This means you can allowlist one phrase while still catching other injection patterns in the same message: only the exact phrases you have allowlisted are exempt, and every other dangerous pattern in the message is still detected.

Matching Rules

  • Case-insensitive. An allowlist entry matches regardless of letter casing in the message text.
  • Exact substring match. The phrase must appear verbatim in the message. Wildcards and regex are not supported.
  • All actions. The allowlist applies equally to block, flag, and redact actions.

Managing Patterns

Allowlist patterns are managed per-user from Settings > Privacy. Your allowlist applies across every guardrail that scans your requests — unlike detection configuration, which is set per-guardrail, the allowlist is user-scoped.

Adding a Pattern

Click Add pattern and enter the phrase you want to allowlist. A live character counter shows the current length against the 1,000-character limit. The phrase is saved and immediately active.

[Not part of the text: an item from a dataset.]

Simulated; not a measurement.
{"formula": "Sr3Ce2ThN6", "space_group": "C2/m", "property": "relaxed structure and formation energy", "method": {"name": "r²SCAN", "program": "our DFT code", "known_error": "On compounds other than oxides and halides in our tests, it missed measured formation enthalpies by 0.06 eV per atom and volumes by 1.6% on average. Its competing phases and elements may have used any of our builds. Put on one zero, their energies agreed within 0.13 meV per atom in nine of ten, but about one magnetic run in fifty ended in another state."}, "notes": ["A learned potential took the relaxation's first steps, and DFT finished it. No distortion of lower symmetry was looked for, except any that an order of spins or orbitals brings, so the crystal may be unstable against one.", "The values with spin–orbit coupling rest on a further run, with no atom moved. All the others leave it out. In our tests on ThN and ThTe, the coupling raised the formation energy by 0.01 eV per atom in our DFT code, but by 0.06 and 0.03 in VASP.", "The hull is built from a list of measured and predicted phases of these elements, in the same method. Most of those were relaxed by a learned potential and then loosely by DFT, which in a few left the potential's cell as it was.", "In our tests the cohesive energies of Th to Cm missed by up to 1 eV per atom.", "A label such as Sr1 counts that element's sites, in the structure's order.", "The formation energy is relative to fcc Sr (ferromagnetic in r²SCAN, unlike the real metal; the moments lower that metal by about 8 meV per Sr atom), fcc Ce, fcc Th and N₂ molecules.", "Our list of phases has no other structure of this formula, so none was compared.", "Thorium has no stable isotope, so this crystal is radioactive.", "The gap in r²SCAN is typically 20 to 30% too narrow, by our tests.", "With spin–orbit coupling a gap in r²SCAN is usually too narrow, so it needn't be nearer the real one than the gap without."], "structure": {"cell": {"a": 6.353, "b": 11.003, "c": 6.381, "beta": 109.37}, "sites": [["Sr", "2a", 0, 0, 0], ["Sr", "4g", 0, 0.3313, 0], ["Ce", "4h", 0, 0.1664, 0.5], ["Th", "2d", 0, 0.5, 0.5], ["N", "4i", 0.2316, 0, 0.7084], ["N", "8j", 0.2383, 0.3312, 0.7084]], "relaxed_in": "r²SCAN", "before_relaxation": {"source": "a calculated one from the Alexandria database", "space_group": "C2/m", "cell": {"a": 6.376, "b": 11.046, "c": 6.402, "beta": 109.36}, "sites": [["Sr", "2a", 0, 0, 0], ["Sr", "4g", 0, 0.3314, 0], ["Ce", "4h", 0, 0.1665, 0.5], ["Th", "2d", 0, 0.5, 0.5], ["N", "4i", 0.2317, 0, 0.7074], ["N", "8j", 0.2378, 0.3314, 0.7074]]}}, "values": {"formation_energy_eV_per_atom": -1.442, "energy_above_hull_meV_per_atom": 3, "cohesive_energy_eV_per_atom": 5.44, "band_gap_eV": 1.39, "gap_is_direct": false, "least_direct_gap_eV": 1.41, "density_g_per_cm3": 6.78, "volume_Å3_per_atom": 17.53, "magnetic_order": "none", "formation_energy_with_spin_orbit_eV_per_atom": -1.446, "band_gap_with_spin_orbit_eV": 1.19, "least_direct_gap_with_spin_orbit_eV": 1.23, "dimensions_of_bonding": 3, "is_polar": false, "nearest_neighbours_Å": {"Ce–N": 2.45, "Th–N": 2.48, "Sr–N": 2.71}, "neighbours": {"Sr1": "6 N (2 at 2.73 and 4 at 2.76 Å) [SrN₆ octahedron, angles 83 to 97°]", "Sr2": "6 N (2 at 2.71, 2 at 2.76 and 2 at 2.78 Å) [SrN₆ octahedron, angles 83 to 98°]", "Ce": "6 N at 2.45 Å, 3 Ce (1 at 3.66 and 2 at 3.67 Å), 3 Th at 3.67 Å and 6 Sr (2 at 3.67 and 4 at 3.68 Å) [CeN₆ octahedron, angles 83 to 96°]", "Th": "6 N (4 at 2.48 and 2 at 2.49 Å), 6 Ce at 3.67 Å and 6 Sr (2 at 3.68 and 4 at 3.69 Å) [ThN₆ octahedron, angles 83 to 97°]", "N1": "2 Ce at 2.45 Å, 1 Th at 2.49 Å and 3 Sr (1 at 2.73 and 2 at 2.78 Å)", "N2": "2 Ce at 2.45 Å, 1 Th at 2.48 Å and 3 Sr (1 at 2.71 and 2 at 2.76 Å)"}, "shortest_distances_of_other_pairs_Å": {"Sr–Sr": 3.64}, "lowest_mixture_of_other_formulas": [{"formula": "SrCeN2", "space_group": "R-3m", "share_of_atoms": 0.667, "formation_energy_eV_per_atom": -1.399, "structure_is_from": "the Materials Project"}, {"formula": "SrThN2", "space_group": "R-3m", "share_of_atoms": 0.333, "formation_energy_eV_per_atom": -1.535, "structure_is_by_analogy": true}], "energy_above_that_mixture_meV_per_atom": 3}, "repeats": [{"of": "relaxation and ground state", "report": ["VASP relaxed Sr₃Ce₂ThN₆ again in r²SCAN, from our DFT code's structure but with its own starting spins, with VASP's own PAW files and energies of the elements. Our DFT code's values are in brackets.", "It has space group C2/m, with a = 6.354 Å (6.353 Å), b = 11.006 Å (11.003 Å), c = 6.382 Å (6.381 Å), β = 109.37° (109.37°), and no atom shifted by more than 0.002 Å within the cell.", "Formation energy: −1.444 eV per atom (−1.442).", "Volume: 17.54 Å³ per atom (17.53).", "Gap: 1.37 eV (1.39)."], "run_times": {"this_calculation": ["The learned potential PET-OMat, finite-difference Hessian to precondition DFT's relaxation (12 atoms): 13 s on 4 vCPUs (AMD EPYC)."]}}], "notes_on_the_results": {"notes": ["Through its 6 N, each Sr shares edges with 6 Sr, 4 Ce and 2 Th, and corners with 4 Ce and 2 Th. Through its 6 N, Ce shares edges with 6 Sr, 3 Ce and 3 Th, and corners with 6 Sr. Through its 6 N, Th shares edges with 6 Sr and 6 Ce, and corners with 6 Sr.", "No moments survive from a start with parallel spins.", "The band gap is indirect, from the zone-boundary point k = (0, 1, 0) to a point near k = (0.75, 0, −0.38). The least direct gap lies at the zone-boundary point k = (0, 1, 0). Here k is in the reciprocal axes of the conventional cell."]}, "run_times": {"relaxation_and_ground_state": ["The learned potential PET-MAD, first guess at the structure, which DFT may not use (12 atoms): 14 s on 4 vCPUs (AMD EPYC).", "Our DFT code, r²SCAN single point, 3 runs (12 atoms): from 7 s (3×3×3 k-mesh) to 25 s (192 k-points) on 4 vCPUs (AMD EPYC), summing to 49 s.", "Our DFT code, r²SCAN relaxation (12 atoms, 60 k-points, 5 steps): 11 s on 16 vCPUs (AMD EPYC).", "Our DFT code, r²SCAN single point with band energies (12 atoms, 36 k-points, bands at 85 k-points): 9 s on 16 vCPUs (AMD EPYC).", "Our DFT code, r²SCAN single point with band energies, 2 runs (12 atoms, 36 k-points): 8 s (bands at 15 k-points) and 14 s (bands at 36 k-points) on 4 vCPUs (AMD EPYC).", "Our DFT code, r²SCAN+SOC single point with band energies, 2 runs (12 atoms, 3×3×3 k-mesh): 9 s (with a search for the band edges over many further k-points) and 10 s (bands at 10 k-points) on 16 vCPUs (AMD EPYC).", "Together these used 16 vCPU-minutes."]}}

If you have already reached the 200-pattern cap, the save will fail with an error message. Deactivate or delete an existing pattern first to make room.

Editing a Pattern

Click the pencil icon on an existing pattern to open the inline edit form. The system checks for duplicate patterns (case-insensitive) before saving — if an identical pattern already exists, the edit is rejected with a toast notification.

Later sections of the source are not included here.